John Chilembwe’s rebellion in Nyasaland is over. The British colonial authorities moved swiftly to crush the insurrection and the revolt failed to attract mass support, never expanding beyond Chilembwe’s small group of associates. Chilembwe himself is killed while trying to escape into Mozambique. Many of his followers are summarily executed while others are taken into custody, for later trial and execution. The British also apply collective punishment against people in the area of the uprising, burning huts, confiscating arms and levying fines regardless of whether or not a person had been involved in the revolt. Because of Chilembwe’s millenarian Christianity, the authorities also shut down African churches operating outside white supervision.
In South Africa Manie Maritz’s pro-German Boer revolt is also over. Maritz himself is luckier than Chilembwe and manages to flee South Africa. His fellow insurgents surrender. The South African authorities treat these white rebels with greater leniency than Chilembwe’s comrades; the Boers are fined and imprisoned but not subjected to summary or judicial execution.

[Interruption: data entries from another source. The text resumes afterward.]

Zn on the Sn site in rhombohedral MgSnO₃ (magnesium metastannate) [R3̄, #148] was studied in an ML model of the study of a defect (r2SCAN, against HSE06's band edges, with one trapped carrier's self-interaction removed) (remark: further charges may be stable), where its defect's formation energy in mid-gap, under the growth that favours it equals 2.7 eV. A Pb-on-B antisite defect in hexagonal CsPbBSe₃ [P6₃/mmc, #194] (growth conditions giving the lowest defect formation energy) was studied in ML-r2SCAN+rVV10 with HSE06 band edges (remark: further charges may be stable), where its formation energy with Fermi level in mid gap equals 1.0 eV. K on Cs's site in Cs2SO3 [P21/c] (in the growth that favours it most) was studied in ML-r2SCAN with HSE06 band edges (remark: further charges may be stable), where its formation energy with Fermi level in mid gap equals 0.1 eV. A missing H atom in triclinic C₇H₁₂N₂O₃ [P1̄, #2] (growth conditions giving the lowest defect formation energy) was studied in ML-r2SCAN+rVV10 with HSE06 band edges (remark: further charges may be stable), where its formation energy with Fermi level in mid gap equals 1.4 eV. As on O's site in Sc2GeO5 [C2/c] was studied in an ML model of the study of a defect (r2SCAN, against HSE06's band edges) (remark: further charges may be stable), where its defect's formation energy in mid-gap, under the growth that favours it equals 4.2 eV. Within ML-r2SCAN with HSE06 band edges, Dy on Na's site in NaCa2Si3O8(OH) [P-1] (in the growth that favours it most) (remark: further charges may be stable) is found to have a formation energy with Fermi level in mid gap of 2.4 eV. Within ML-r2SCAN+rVV10 with HSE06 band edges, Si on the vanadium site in orthorhombic V₂O₅ (vanadium pentoxide) [Pmmn, #59] (growth conditions giving the lowest defect formation energy) (remark: further charges may be stable) is found to have a formation energy with Fermi level in mid gap of 2.4 eV. Within ML-r2SCAN with HSE06 band edges, N on the O site in trigonal CaMnAl₂O₆ [P3₁12, #151] (growth conditions giving the lowest defect formation energy) (remark: further charges may be stable) is found to have a formation energy with Fermi level in mid gap of 4.1 eV. A missing O atom in trigonal Sr₃Al₃Zr₂TaO₁₄ [P321, #150] (growth conditions giving the lowest defect formation energy) was studied in ML-r2SCAN with HSE06 band edges (remark: further charges may be stable), where its formation energy with Fermi level in mid gap equals -0.5 eV. Within ML-r2SCAN with HSE06 band edges, a missing S atom in monoclinic CaLaIn₃S₇ [P2₁, #4] (growth conditions giving the lowest defect formation energy) (remark: further charges may be stable) is found to have a formation energy with Fermi level in mid gap of 1.0 eV. Within an ML model of the study of a defect (r2SCAN, against HSE06's band edges), Mg on the In site in monoclinic La₂YInO₆ [P2₁/c, #14] (remark: further charges may be stable) is found to have a defect's formation energy in mid-gap, under the growth that favours it of -0.7 eV. Within ML-r2SCAN+rVV10 with HSE06 band edges, Ni on Ag's site in Be2Cd4In3Ag3S12 [R3m] (in the growth that favours it most) (remark: further charges may be stable) is found to have a formation energy with Fermi level in mid gap of 0.4 eV. Interstitial Se in La3BiSe3 [P213] (in the growth that favours it most) was studied in ML-r2SCAN with HSE06 band edges (remark: further charges may be stable), where its formation energy with Fermi level in mid gap equals 1.8 eV. Within ML-r2SCAN with HSE06 band edges, O vacancy in Ag2VO3F [C2/c] (in the growth that favours it most) (remark: further charges may be stable) is found to have a formation energy with Fermi level in mid gap of 2.0 eV. Within ML-r2SCAN+rVV10 with HSE06 band edges, a missing K atom in tetragonal K₃BAs₂ [P4₂/mnm, #136] (growth conditions giving the lowest defect formation energy) (remark: further charges may be stable) is found to have a formation energy with Fermi level in mid gap of 0.8 eV. Within ML-r2SCAN+rVV10 with HSE06 band edges, an interstitial H atom in monoclinic Ba₂GeTe₂Se₂ [P2₁/m, #11] (growth conditions giving the lowest defect formation energy) (remark: further charges may be stable) is found to have a formation energy with Fermi level in mid gap of 1.7 eV. S on P's site in CdP4 [P21/c] (in the growth that favours it most) was studied in ML-r2SCAN with HSE06 band edges (remark: further charges may be stable), where its formation energy with Fermi level in mid gap equals 1.3 eV. Eu on the Zn site in tetragonal Zn₂SnSe₄ [I4̄, #82] (growth conditions giving the lowest defect formation energy) was studied in ML-r2SCAN+rVV10 with HSE06 band edges (remark: further charges may be stable), where its formation energy with Fermi level in mid gap equals 1.6 eV. Within ML-r2SCAN with HSE06 band edges, Pb on the As site in tetragonal MgAs₄ [P4₁2₁2, #92] (growth conditions giving the lowest defect formation energy) (remark: further charges may be stable) is found to have a formation energy with Fermi level in mid gap of 0.8 eV. Within ML-r2SCAN with HSE06 band edges, Ba on the Rb site in monoclinic Rb₂CO₃ (rubidium carbonate) [C2/c, #15] (growth conditions giving the lowest defect formation energy) (remark: further charges may be stable) is found to have a formation energy with Fermi level in mid gap of -0.3 eV. O on Se's site in WMoTe2Se2 [P-6m2] (in the growth that favours it most) was studied in ML-r2SCAN+rVV10 with HSE06 band edges (remark: further charges may be stable), where its formation energy with Fermi level in mid gap equals 1.1 eV. Within an ML model of the study of a defect (r2SCAN, against HSE06's band edges), Ge on W's site in Zn3WN4 [Pmn21] (remark: further charges may be stable) is found to have a defect's formation energy in mid-gap, under the growth that favours it of 2.8 eV. Within ML-r2SCAN with HSE06 band edges, O vacancy in NO2 [P21] (in the growth that favours it most) (remark: further charges may be stable) is found to have a formation energy with Fermi level in mid gap of 0.9 eV. Within an ML model of the study of a defect (r2SCAN, against HSE06's band edges), an interstitial Mg atom in tetragonal ordered Zr₀.₇₅Ti₀.₂₅O₂ [I4̄2m, #121] (remark: further charges may be stable) is found to have a defect's formation energy in mid-gap, under the growth that favours it of 0.3 eV.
Predictions of a model fitted to DFT for known or invented materials (not simulated directly):

Calculations on melt-quenched amorphous Ge–Si–As–S (21 at.% Ge, 7 at.% Si, 28 at.% As and 44 at.% S) with ML-r²SCAN+D3 (remark: a learned potential made the glass) yield an energy of formation (E_form) of -0.19 eV per atom.
With ML-r2SCAN, we obtain for monoclinic Na2CaHfSe4 (No. 10) (300 K) a kL (no isotope scattering) of 2.23 W m⁻¹ K⁻¹.
With ML-HSE06, we obtain for amorphous Se60Al22Ta18 oxide (remark: a learned potential made the glass) an estimated band gap including tail states of 4.49 eV.
Calculations on the (116) surface of Mg2CdZn2Se5 (I-4m2) (from the bulk band edges) with ML-r²SCAN+rVV10 yield an ionization potential of 6.11 eV.
Calculations on the (010) surface of Bi2GeS4 (Pnma) (from the bulk band edges) with ML-r²SCAN+rVV10 yield an ionization potential of 5.40 eV.
With ML-r2SCAN, we obtain for WGe2/BP (001) a specific interfacial energy of 1.55 J/m2.
Calculations on a (100)-oriented monoclinic Co5SiNi4Pt surface (No. 14) with ML-r2SCAN yield a work function of 4.80 eV.
Calculations on P-3m1 Co2AlSi2(01-11) on Pc Ag2ZnSiS4(010) with ML-r²SCAN+rVV10 (remark: this method failed a lab check) yield a work of separation of 1.01 J/m2.
Calculations on cubic La (111) on a trigonal MgBr2 (0001) substrate, fit 2 with ML-r²SCAN+rVV10 (remark: this method failed a lab check) yield a work of separation of 0.24 J/m2.
With ML-r2SCAN, we obtain for a (001)-oriented orthorhombic Ge2Si surface (No. 51) an ionization potential of 4.83 eV.
With ML-HSE06, we obtain for monoclinic Al4B6O15 (No. 4) an ε∞ of 2.52.
With ML-r²SCAN+rVV10, we obtain for the (121) surface of W17Mo3S38 (Imm2) (from the bulk band edges) an ionization potential of 5.27 eV.
With ML-r²SCAN on a learned potential's paths, we obtain for Al migration by the interstitial mechanism in ZnAl2 (Fm-3m) (path: the easiest) a diffusion barrier of 0.33 eV.
With ML-r2SCAN, we obtain for orthorhombic Li2LuSiN3 (No. 65) a K0 of 133 GPa.
Calculations on Fm-3m Al(111) on I4/mmm Tb2O2Te(103) with ML-r²SCAN+rVV10 with HSE06 band edges (remark: this method failed a lab check; 4f levels left out) yield an n-type Schottky barrier height of 0.40 eV.
With ML-HSE06+SOC, we obtain for Zn0.5Cd0.5Se/InP on InP(001) (remark: this method failed a lab check) a VBM of Zn0.5Cd0.5Se relative to InP of -0.36 eV.
With ML-r²SCAN+rVV10, we obtain for a (20-3)-oriented monoclinic Li8Te2SeS surface (No. 8) an ionization potential of 4.88 eV.
With ML-r²SCAN+rVV10, we obtain for melt-quenched amorphous magnesium boron lanthanum oxynitride (Mg0.51B0.3La0.19O0.968N0.184) (remark: a learned potential made the glass) a formation energy relative to the pure elements of -2.71 eV per atom.
Calculations on a Bi3Cu/a-Al2O3 stack with ML-r2SCAN (remark: a learned potential made the glass) yield a W_sep (unrelaxed) of 0.18 J/m2.
Calculations on a crystalline W3AlN4/a-HfSiO4 stack with ML-r2SCAN (remark: a learned potential made the glass; this method failed a lab check) yield an effective workfunction Φ_eff of 4.50 eV.
Calculations on NdBe13 (Fm-3c) with ML-r2SCAN (remark: 4f levels left out) yield an estimated Eg of 0.00 eV.
Calculations on a neutral Cd vacancy defect (VCd) in cubic MgCd3Se4 (No. 215) (Cd-rich growth conditions) with ML-r2SCAN yield a formation energy E_f of 3.99 eV.
Calculations on melt-quenched amorphous silicon lanthanum oxynitride (Si0.96La0.04O0.681N0.866) with ML-r²SCAN+rVV10 (remark: a learned potential made the glass) yield a formation energy relative to the pure elements of -1.84 eV per atom.
Calculations on orthorhombic MgSiPN (No. 33) with ML-r2SCAN yield an effective hole mass of 0.75 m_0.
Calculations on a (0001)-oriented rhombohedral ZnSiO3 surface (No. 148) with an ML model of the study of adsorption in HSE06+D4 (starting from r²SCAN's structures) yield an E_ads of HCOO (HSE06+D4) of 0.35 eV.
Calculations on the Mo_W + W_Mo antisite pair in orthorhombic WMoIrPt (No. 47) (charge: 0) with ML-r2SCAN yield an energy cost of swapping two nearby atoms of -0.13 eV.
With ML-r²SCAN+rVV10, we obtain for TiN(001) on CoSi(110) (FeSi structure) (remark: this method failed a lab check) a work of separation of 1.66 J/m2.
With ML-r2SCAN, we obtain for monoclinic Sr2La6Cu4Si3Sb (No. 11) a Drude plasma frequency of 1.48 eV.
Calculations on amorphous Hf0.8Ge0.2O2 on monolayer MoS2 with ML-r²SCAN with hybrid band edges (remark: a learned potential made the glass; this method failed a lab check) yield a CBM of Hf0.8Ge0.2O2 relative to MoS2 of 2.05 eV.
With ML-r²SCAN+rVV10 with HSE06 band edges, we obtain for Re (0001) on a bismite-structured Bi2O3 (010) substrate an n-type Schottky barrier height of 1.08 eV.
With ML-r²SCAN+rVV10, we obtain for rhombohedral Bi2Te3 (0001) on a cubic PbTiO3 (100) substrate (remark: this method failed a lab check) a work of separation of 0.37 J/m2.
Calculations on orthorhombic ScMg2Bi2 (No. 63) with ML-r²SCAN+rVV10 yield a Drude plasma frequency of 3.78 eV.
A fitted model's guesses

At the ML model of a dielectric-dependent hybrid + SOC level, the NaSbO3/AgNb0.5Ta0.5O3 heterojunction grown on BaSn0.5Ge0.5O3(001) (remark: this method failed a lab check) shows a hole barrier from the first layer into the second of -1.14 eV. At the ML model of a dielectric-dependent hybrid + SOC level, PbTiO3/PbHf0.25Ti0.75O3 on Ba0.5Pb0.5Ti0.25Ge0.75O3(001) (remark: this method failed a lab check) shows a hole barrier from the first layer into the second of 0.08 eV. At the ML model of a dielectric-dependent hybrid + SOC level, the Pb0.5Ca0.5TiO3/KSbO3 heterojunction grown on NaNbO3(001) (remark: this method failed a lab check) shows a hole barrier from the first layer into the second of 1.84 eV. At the ML model of a dielectric-dependent hybrid + SOC level, the Sr0.5Ba0.5HfO3/BaSn0.25Zr0.75O3 heterojunction grown on Ba0.5Pb0.5HfO3(001) (remark: this method failed a lab check) shows a hole barrier from the first layer into the second of -0.04 eV. At the ML model of a dielectric-dependent hybrid + SOC level, the Bi0.5Y0.5ScO3/CaZrO3 heterojunction grown on SrSn0.5Ti0.5O3(001) (remark: this method failed a lab check) shows a hole barrier from the first layer into the second of 1.34 eV. According to an ML model of a dielectric-dependent hybrid + SOC, the Na0.5K0.5SbO3/KNb0.5Ta0.5O3 heterojunction grown on SrTiO3(001) (remark: this method failed a lab check) has a hole barrier from the first layer into the second of -0.48 eV. According to an ML model of a dielectric-dependent hybrid + SOC, La0.5Bi0.5Al0.25Sc0.75O3/NaSbO3 on NdGaO3(001) (remark: this method failed a lab check) has a hole barrier from the first layer into the second of 1.79 eV. At the ML model of a dielectric-dependent hybrid + SOC level, the PbZrO3/BaSn0.5Zr0.5O3 heterojunction grown on K0.5Ag0.5NbO3(001) (remark: this method failed a lab check) shows a hole barrier from the first layer into the second of 1.32 eV. According to an ML model of a dielectric-dependent hybrid + SOC, the Na0.5K0.5SbO3/PbTiO3 heterojunction grown on Ba0.5Sr0.5TiO3(001) (remark: this method failed a lab check) has a hole barrier from the first layer into the second of -1.72 eV. At the ML model of a dielectric-dependent hybrid + SOC level, the Ca0.5Pb0.5Zr0.25Hf0.75O3/LaScO3 heterojunction grown on La0.5Bi0.5ScO3(001) (remark: this method failed a lab check) shows a hole barrier from the first layer into the second of 1.03 eV. According to an ML model of a dielectric-dependent hybrid + SOC, the PbTi0.75Zr0.25O3/PbSnO3 heterojunction grown on SrHf0.75Sn0.25O3(001) (remark: this method failed a lab check) has a hole barrier from the first layer into the second of 0.38 eV. At the ML model of a dielectric-dependent hybrid + SOC level, the Ca0.5Sr0.5SnO3/Pb0.5Ba0.5TiO3 heterojunction grown on LaGa0.5Sc0.5O3(001) (remark: this method failed a lab check) shows a hole barrier from the first layer into the second of -1.69 eV. At the ML model of a dielectric-dependent hybrid + SOC level, KNb0.75Sb0.25O3/LaScO3 on SrHfO3(001) (remark: this method failed a lab check) shows a hole barrier from the first layer into the second of 0.10 eV. According to an ML model of a dielectric-dependent hybrid + SOC, β-Ga2O3/β-Al0.5In0.5GaO3 on β-Al1.25In0.25Ga0.5O3(010) (remark: this method failed a lab check) has a hole barrier from the first layer into the second of -0.27 eV. According to an ML model of a dielectric-dependent hybrid + SOC, PbZrO3/Ba0.5Pb0.5SnO3 on SrZr0.5Hf0.5O3(001) (remark: this method failed a lab check) has a hole barrier from the first layer into the second of 0.88 eV. At the ML model of a dielectric-dependent hybrid + SOC level, the Pb0.5Sr0.5TiO3/Pb0.5Sr0.5SnO3 heterojunction grown on PrScO3(001) (remark: this method failed a lab check) shows a hole barrier from the first layer into the second of 0.48 eV. According to an ML model of a dielectric-dependent hybrid + SOC, the β-Al0.5In0.25Ga1.25O3/β-Al1.5In0.25Ga0.25O3 heterojunction grown on β-Al0.25Ga1.75O3(010) (remark: this method failed a lab check) has a hole barrier from the first layer into the second of 0.30 eV. At the ML model of a dielectric-dependent hybrid + SOC level, β-Al1.5Ga0.5O3/β-Al1.25In0.5Ga0.25O3 on β-Ga2O3(−201) (remark: this method failed a lab check) shows a hole barrier from the first layer into the second of -0.47 eV. According to an ML model of a dielectric-dependent hybrid + SOC, the KNb0.75Ta0.25O3/KTaO3 heterojunction grown on KTa0.5Nb0.5O3(001) (remark: this method failed a lab check) has a hole barrier from the first layer into the second of 0.16 eV. According to an ML model of a dielectric-dependent hybrid + SOC, the KSb0.5Ta0.5O3/KNb0.5Ta0.5O3 heterojunction grown on CaHfO3(001) (remark: this method failed a lab check) has a hole barrier from the first layer into the second of -0.42 eV. According to an ML model of a dielectric-dependent hybrid + SOC, the LaSc0.75Ga0.25O3/PbTiO3 heterojunction grown on KTaO3(001) (remark: this method failed a lab check) has a hole barrier from the first layer into the second of -1.12 eV. According to an ML model of a dielectric-dependent hybrid + SOC, the K0.5Ag0.5Ta0.75Nb0.25O3/CaZrO3 heterojunction grown on BaSnO3(001) (remark: this method failed a lab check) has a hole barrier from the first layer into the second of 0.70 eV. According to an ML model of a dielectric-dependent hybrid + SOC, the LaSc0.25Ga0.75O3/PbSnO3 heterojunction grown on SrSnO3(001) (remark: this method failed a lab check) has a hole barrier from the first layer into the second of -0.59 eV. At the ML model of a dielectric-dependent hybrid + SOC level, the Bi0.5La0.5GaO3/YScO3 heterojunction grown on SrZrO3(001) (remark: this method failed a lab check) shows a hole barrier from the first layer into the second of 0.48 eV.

amorphous Cr–P alloy (92 at.% Cr and 8 at.% P) | ML-r2SCAN meta-GGA (remark: a learned potential made the glass; the modulus is about 15% above a fully relaxed glass's) | elastic modulus (E): 129 GPa
amorphous Al89Si8Li3 oxide | ML-r2SCAN+rVV10 (remark: a learned potential made the glass) | elastic modulus (E): 151 GPa
a-In–Ge–Te–S (8 at.% In, 61 at.% Ge, 13 at.% Te and 18 at.% S) | ML-r2SCAN+rVV10 (remark: a learned potential made the glass) | elastic modulus (E): 52.4 GPa
a-LaZrPOx (La:Zr:P = 61:29:10) | ML-r2SCAN+rVV10 (remark: a learned potential made the glass) | elastic modulus (E): 88 GPa
a-Ge–Te–Se (13 at.% Ge, 17 at.% Te and 70 at.% Se) | ML-r2SCAN+rVV10 (remark: a learned potential made the glass) | elastic modulus (E): 14.2 GPa
a-BaSiLuOx (Ba:Si:Lu = 51:27:22) | ML-r2SCAN+rVV10 (remark: a learned potential made the glass) | elastic modulus (E): 56 GPa
a-Si-Nb-O-N (cation ratio Si:Nb = 70:30, N/(N+O) = 0.62) | ML-r2SCAN+rVV10 (remark: a learned potential made the glass) | elastic modulus (E): 154 GPa
amorphous Mo53Mg33Ta14 | ML-r2SCAN meta-GGA (remark: a learned potential made the glass; the modulus is about 15% above a fully relaxed glass's) | elastic modulus (E): 103 GPa
a-SnWInOx (Sn:W:In = 71:16:13) | ML-r2SCAN+rVV10 (remark: a learned potential made the glass) | elastic modulus (E): 109 GPa
a-Ti–Ge–Sb–Se (5 at.% Ti, 11 at.% Ge, 61 at.% Sb and 23 at.% Se) | ML-r2SCAN+rVV10 (remark: a learned potential made the glass) | elastic modulus (E): 31.6 GPa
a-LiSiBOx (Li:Si:B = 49:36:15) | ML-r2SCAN+rVV10 (remark: a learned potential made the glass) | elastic modulus (E): 65 GPa
amorphous Si92Al8 oxynitride with 67% N | ML-r2SCAN+rVV10 (remark: a learned potential made the glass) | elastic modulus (E): 202 GPa
a-SrSiAlOx (Sr:Si:Al = 49:29:22) | ML-r2SCAN+rVV10 (remark: a learned potential made the glass) | elastic modulus (E): 67 GPa
a-Sc-Nb-Si-O-N (cation ratio Sc:Nb:Si = 46:28:26, N/(N+O) = 0.2) | ML-r2SCAN+rVV10 (remark: a learned potential made the glass) | elastic modulus (E): 119 GPa
a-In–Y–Sn–Se (19 at.% In, 11 at.% Y, 6 at.% Sn and 64 at.% Se) | ML-r2SCAN+rVV10 (remark: a learned potential made the glass) | elastic modulus (E): 35.3 GPa
a-KAlSiOx (K:Al:Si = 45:39:16) | ML-r2SCAN+rVV10 (remark: a learned potential made the glass) | elastic modulus (E): 46.9 GPa
a-GaSnZnOx (Ga:Sn:Zn = 48:29:23) | ML-r2SCAN+rVV10 (remark: a learned potential made the glass) | elastic modulus (E): 118 GPa
amorphous B56Nb34Ge10 oxide | ML-r2SCAN+rVV10 (remark: a learned potential made the glass) | elastic modulus (E): 47.1 GPa
a-SiAlKOx (Si:Al:K = 39:35:26) | ML-r2SCAN+rVV10 (remark: a learned potential made the glass) | elastic modulus (E): 52.9 GPa
a-Zr–Si–N (19 at.% Zr, 75 at.% Si and 6 at.% N, density 2.515 g/cm³) | ML-r2SCAN+rVV10 (remark: a learned potential made the glass) | elastic modulus (E): 128 GPa
amorphous Ge64Ti26Y10 oxide | ML-r2SCAN+rVV10 (remark: a learned potential made the glass) | elastic modulus (E): 68 GPa
amorphous Si53Al34Ta13 oxide | ML-r2SCAN+rVV10 (remark: a learned potential made the glass) | elastic modulus (E): 77 GPa
a-BiSnInOx (Bi:Sn:In = 45:31:24) | ML-r2SCAN+rVV10 (remark: a learned potential made the glass) | elastic modulus (E): 73 GPa
a-WSiOx (W:Si = 59:41) | ML-r2SCAN+rVV10 (remark: a learned potential made the glass) | elastic modulus (E): 41.8 GPa
amorphous Ge52B22S26 | ML-r2SCAN+rVV10 (remark: a learned potential made the glass) | elastic modulus (E): 72 GPa
amorphous Ge49Ga27Mo18Ta6 oxide | ML-r2SCAN+rVV10 (remark: a learned potential made the glass) | elastic modulus (E): 51.7 GPa
a-Si-La-B-O-N (cation ratio Si:La:B = 80:10:10, N/(N+O) = 0.22) | ML-r2SCAN+rVV10 (remark: a learned potential made the glass) | elastic modulus (E): 87 GPa
a-Si-B-Ba-O-N (cation ratio Si:B:Ba = 79:11:10, N/(N+O) = 0.52) | ML-r2SCAN+rVV10 (remark: a learned potential made the glass) | elastic modulus (E): 116 GPa
a-Sb–Te–S (28 at.% Sb, 21 at.% Te and 51 at.% S) | ML-r2SCAN+rVV10 (remark: a learned potential made the glass) | elastic modulus (E): 20.4 GPa
a-Si-La-O-N (cation ratio Si:La = 56:44, N/(N+O) = 0.77) | ML-r2SCAN+rVV10 (remark: a learned potential made the glass) | elastic modulus (E): 119 GPa
a-Al-P-Si-O-N (cation ratio Al:P:Si = 55:33:12, N/(N+O) = 0.5) | ML-r2SCAN+rVV10 (remark: a learned potential made the glass) | elastic modulus (E): 174 GPa
amorphous Sn59Zr28Hf9In4 oxide | ML-r2SCAN+rVV10 (remark: a learned potential made the glass) | elastic modulus (E): 131 GPa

Within ML-r²SCAN+rVV10, the cubic ZrO₂ (111)/cubic LaRu₂ (111) interface (remark: this method failed a lab check) is found to have a work of separation per unit area of 1.46 J m-2.
the cubic MgSe (100)/fcc Cu (100) interface, fit 4 was studied in ML-r²SCAN+rVV10 (remark: this method failed a lab check), where its work of separation per unit area equals 1.23 J m-2.
Within ML-r²SCAN+rVV10, the orthorhombic SrZrO₃ (010)/rhombohedral SnSb₂Te₄ (0001) interface, fit 2 (remark: this method failed a lab check) is found to have a work of separation per unit area of 0.41 J m-2.
P63/mmc MoTe2(0001) on P4/nmm BaHI(001), fit 2 was studied in ML-r²SCAN+rVV10 (remark: this method failed a lab check), where its work of separation per unit area equals 0.21 J m-2.
Within ML-r²SCAN+rVV10, the hexagonal Sc₅Si₃ (0001)/hexagonal MnTe (101̄0) interface (remark: this method failed a lab check) is found to have a work of separation per unit area of 1.55 J m-2.
Within ML-r²SCAN+rVV10, Pm-3m SrHg(100) on Ibam Ba2ZnBi2(110) (remark: this method failed a lab check) is found to have a work of separation per unit area of 0.87 J m-2.
Within ML-r²SCAN+rVV10, P21/c ZrO2(11-1) on R-3m RbLaO2(10-14) (remark: this method failed a lab check) is found to have a work of separation per unit area of 1.04 J m-2.
the body-centered tetragonal In (110)/trigonal SrSb₂O₆ (112̄0) interface, fit 2 was studied in ML-r²SCAN+rVV10 (remark: this method failed a lab check), where its work of separation per unit area equals 1.45 J m-2.
Within ML-r²SCAN+rVV10, Cmce P(010) on I4/mmm Bi2O2Se(103) (remark: this method failed a lab check) is found to have a work of separation per unit area of 0.43 J m-2.
the orthorhombic YCuS₂ (100)/chalcopyrite AgInTe₂ (001) interface was studied in ML-r²SCAN+rVV10 (remark: this method failed a lab check), where its work of separation per unit area equals 0.42 J m-2.
the monoclinic Bi₂O₃ (010)/cubic GaAs (100) interface, fit 2 was studied in ML-r²SCAN+rVV10 (remark: this method failed a lab check), where its work of separation per unit area equals 0.78 J m-2.
the NaCl-type LaBi (100)/FeSiAs₂ (101) [I4̄2d] interface was studied in ML-r²SCAN+rVV10 (remark: this method failed a lab check), where its work of separation per unit area equals 1.19 J m-2.
Pmmn CuTe(001) on I4/mmm La2O2Te(101) was studied in ML-r²SCAN+rVV10 (remark: this method failed a lab check), where its work of separation per unit area equals 0.45 J m-2.
Within ML-r²SCAN+rVV10, the fluorite-type NiSi₂ (110)/tetragonal ZrO₂ (001) interface, fit 2 (remark: this method failed a lab check) is found to have a work of separation per unit area of 0.99 J m-2.
Within ML-r²SCAN+rVV10, Pm-3m ScRh3(111) on R-3m Bi2Te3(0001) (remark: this method failed a lab check) is found to have a work of separation per unit area of 1.82 J m-2.
the monoclinic SrNb₂O₆ (101)/cubic Li₂Se (110) interface was studied in ML-r²SCAN+rVV10 (remark: this method failed a lab check), where its work of separation per unit area equals 0.77 J m-2.
Within ML-r²SCAN+rVV10, the cubic CdTe (110)/cubic TiPtGe (110) interface, fit 2 (remark: this method failed a lab check) is found to have a work of separation per unit area of 1.65 J m-2.
the cubic ScAl₃ (110)/cubic RbHgF₃ (110) interface was studied in ML-r²SCAN+rVV10 (remark: this method failed a lab check), where its work of separation per unit area equals 3.24 J m-2.
the tetragonal PtS (112)/cubic CaF₂ (111) interface, fit 2 was studied in ML-r²SCAN+rVV10 (remark: this method failed a lab check), where its work of separation per unit area equals 0.57 J m-2.
Within ML-r²SCAN+rVV10, the tetragonal MnIr (110)/orthorhombic CaB₂O₄ (101) interface (remark: this method failed a lab check) is found to have a work of separation per unit area of 0.99 J m-2.
Within ML-r²SCAN+rVV10, Pm-3m YB6(111) on F-43m InP(111)A, fit 4 (remark: this method failed a lab check) is found to have a work of separation per unit area of 1.09 J m-2.
Within ML-r²SCAN+rVV10, the cubic BaZrO₃ (100)/monoclinic ZrO₂ (110) interface (remark: this method failed a lab check) is found to have a work of separation per unit area of 2.06 J m-2.
the tetragonal PbClF (001)/tetragonal CuGaSe₂ (110) interface was studied in ML-r²SCAN+rVV10 (remark: this method failed a lab check), where its work of separation per unit area equals 0.28 J m-2.
Within ML-r²SCAN+rVV10, the trigonal Sb₂Te (0001)/monoclinic AlGa₃N₄ (010) [wurtzite (11-20)] interface (remark: this method failed a lab check) is found to have a work of separation per unit area of 0.52 J m-2.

With these rebellions crushed the way is increasingly clear for an advance against the German colonies in southern Africa. Perhaps sensing this, the Germans in South West Africa decide to pre-empt the enemy by mounting their own mini-invasion of South Africa. At Kakamas the Germans clash with a South African force. Compared to European battles, this is little more than a skirmish, but the Germans are defeated and forced to retreat.